The Centre for Social Justice, Equity and Transparency, CESJET, has berated Transparency International, TI, over its claim that former Nigeria military chiefs stole as much as $15 billion through fraudulent arms procurement deals.

The group said TI lowered its own image by giving in to some “dead brains who have taken over their duties,” adding that the body’s claim is a threat to global war against corruption.

According to the report jointly presented by the Executive Director of CISLAC, Auwal Musa Rafsanjani and a Senior Legal Researcher at TI, Eva Marie Anderson, “Nigeria’s corrupt elites have profited from conflict; with oil prices at a record low, defence has provided new and lucrative opportunities for the country’s corrupt kleptocrats.”

But CESJET in a remark while reacting to a 19-page report by the Civil Society Legislative Advocacy Centre (CISLAC) and Transparency International (TI) UK, insisted that the report was filled with series of falsehood, naked lies and concocted tales that betray the credibility of the status of transparency anywhere in the world.

In a statement by its Executive Secretary, Isaac Ikpa, CESJET noted that the so called ‘missing’ 15 billion dollar is even more than the entire defence budget for years and wondered “how can someone spend what he was not given.”

Ikpa said after due diligence and investigation, the group has confirmed that the said money as defence budget or expenditure in 2015 didn’t even exist in the whole of defence spending in the year 2015 under Jonathan.

He said, “The true intent of that report is to be seen in its recommendation for arms sales to Nigeria to be blocked.
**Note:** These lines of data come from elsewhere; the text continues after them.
DFT results

We ran DFT-PBEsol on Mg2CuF8 [C2/m] and found that its V/N is 11.0 Å³ per atom.

We ran SevenNet-l3i5 (machine-learned potential) on CaRhCl6 [R-3] and found that its compression modulus is 17 GPa.

We ran HISS on ZrTi3B2 [Cm] and found that its density of electronic states g(E) within roughly 0.4 eV on either side of the Fermi level is 0.462 states/eV per atom.

We ran DFT (r2SCAN) on O3-NaTiO2 and found that its density of electronic states g(E) within roughly 0.2 eV on either side of the Fermi level is 0.524 states/eV per atom and its mean carrier speed at the Fermi energy is 2.988 10⁵ m/s.

We ran hybrid DFT (HSE06) on SrCaLa2CoTe2O12 [R3] and found that its theoretical energy band gap is 3.95 eV.

When MoWSi2C4 [P3m1] is calculated with DFT-PBEsol, the formation enthalpy is 0.18 eV/atom.

When tungsten digermanide (WGe2) [I4/mmm] (biaxial ε∥ = +3.6%, (001) plane) is calculated with WC, the density of electronic states g(E) within roughly 0.2 eV on either side of the Fermi level is 0.269 states/eV per atom, the mean carrier speed at the Fermi energy is 4.011 10⁵ m/s, the strain energy Es is 44.88 meV per atom and the average of the two in-plane principal stresses (tension taken as positive) is 12.98 GPa.

When Ti3SSe3Te2 [P3m1] (in the unit cell of Hf3SSe3Te2) is calculated with DFT (LDA) (remark: doubtful: the average over energy may be far from the value at the Fermi level itself, and can even change the other way), the density of electronic states g(E) within roughly 0.2 eV on either side of the Fermi level is 0.411 states/eV per atom.

When Pt5Ni4Cu [P4/mmm] is calculated with EAM (force field), the Hill-averaged shear modulus GH is 56.50 GPa, the Young's modulus (Voigt–Reuss–Hill average) is 155.6 GPa, the elastic constant C11 is 297.5 GPa, the elastic constant C12 is 151.1 GPa, the elastic constant C13 is 191.9 GPa and the elastic constant C33 is 235.7 GPa.

When LaCoH6 [R-3m] is calculated with TM, the formation enthalpy is -0.45 eV/atom.

We ran DFT (r2SCAN) on Cu3Bi [Pmmn] and found that its formation enthalpy is 0.18 eV/atom.

In the lab, BiInO3 (Pna21) shows a = 5.955, b = 5.602, c = 8.386 Å (diffraction, on the paper's own axes). When orthorhombic perovskite bismuth indate [Pna2_1] (biaxial ε∥ = +1.5%, (100) plane) is calculated with DFT (r2SCAN), the a is 5.894 Å, the b lattice parameter is 5.722 Å, the lattice constant c is 8.542 Å, the D_calc is 8.573 g cm⁻³, the mean nearest-neighbour (NN) spacing is 2.160 Å and the minimum first-shell distance around O is 2.149 Å.

When Y3In2N5 [Immm] is calculated with SevenNet-0 (machine-learned potential), the Hill-averaged shear modulus GH is 78.75 GPa, the Young's modulus (Voigt–Reuss–Hill average) is 202.7 GPa, the Hill-averaged Poisson ratio is 0.287, the longitudinal sound speed in the polycrystalline material is 6.300 km s⁻¹, the transverse sound velocity vt of the polycrystalline aggregate is 3.445 km s⁻¹ and the Debye temperature from elastic wave velocities is 472.6 K.

When InCr4NiSe8 [F-43m] (+2.25% [001] uniaxial strain, lateral dimensions fixed) is calculated with DFT (r2SCAN), the magnetic moment is 0.93 μ_B/atom.

When NaLiTiTeO6 [R3] is calculated with WC (remark: doubtful: it includes the strain energy of another functional's geometry), the formation enthalpy is -2.03 eV/atom.

When Pb3Zn2Se2Te3 [R3m] is calculated with DFT (r2SCAN), the V/N is 30.1 Å³ per atom.

When Au2ClF3 [C2] (shear strain of +3.6% between the [001] and [010] directions) is calculated with r²SCAN+D3(BJ), the theoretical minimum direct band gap is 0.290 eV.

We ran MS-PBEl on Mo3Si4C7 [R3m] (external pressure of 10 GPa) (remark: doubtful: the average over energy may be far from the value at the Fermi level itself, and can even change the other way) and found that its density of electronic states g(E) within roughly 0.4 eV on either side of the Fermi level is 0.338 states/eV per atom.

When Be2SnGePAs3 [P1] (external pressure of 1 GPa) is calculated with GLLB-SC, the electron effective mass is 0.33 m_0.

When Zn2CrO4 [C2/c] (in the unit cell of Zn2WO4) is calculated with DFT (r2SCAN), the electron effective mass is 1.27 m_0.

We ran hybrid DFT (HSE06) on Mg2Hf2SbAs [Cmcm] (biaxial ε∥ = +0.5%, (001) plane) and found that its theoretical energy band gap is 0.00 eV.

We ran PET-OMat-S (machine-learned potential) on Fe2PdPtTe8 [C2/m] (+1% biaxial strain in the (001) plane) and found that its strain energy Es is 0.904 meV per atom and its average of the two in-plane principal stresses (tension taken as positive) is 0.570 GPa.

We ran DFT-PBEsol on Nb5W [P4/mmm] and found that its theoretical energy band gap is 0.00 eV.

When GeI3 [R-3] is calculated with optPBE-vdW, the V/N is 45.1 Å³ per atom.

The other demands that appear punitive, like travel ban are icing meant to disguise the call for ban on weapon sales. It is no coincidence that this was what Amnesty International’s work in the past two years since the current administration came into office and appointed service chiefs that were able to show Boko Haram the taste of what a professional military can do.

“The Centre for Social Justice, Equity and Transparency (CESJET) totally rejects the report and its content in entirety. It is nothing but mischief on the run. We condemn in totality the attempt by Transparency International to weaponize the anti-corruption work and use it to strengthen terrorists. We therefore want Nigerians to be on alert.

“Nigerians must recognize that a new plot to destabilize Nigeria has been launched and is being driven by Transparency International as opposed to Amnesty International that we all know.

“The plan involves starving the military of the needed equipment to fight the terrorists while creating other conditions that will allow Boko Haram bring back its fighters that are on the run while recruiting new ones. The same set of people that helped Amnesty “International fabricate crooked reports are working on this project with Transparency International.

“The group is banking on its credential in anti-corruption field as something that will give Nigerians a false sense of assurance that it cannot be deployed for subversive activities that it is presently engaged in.”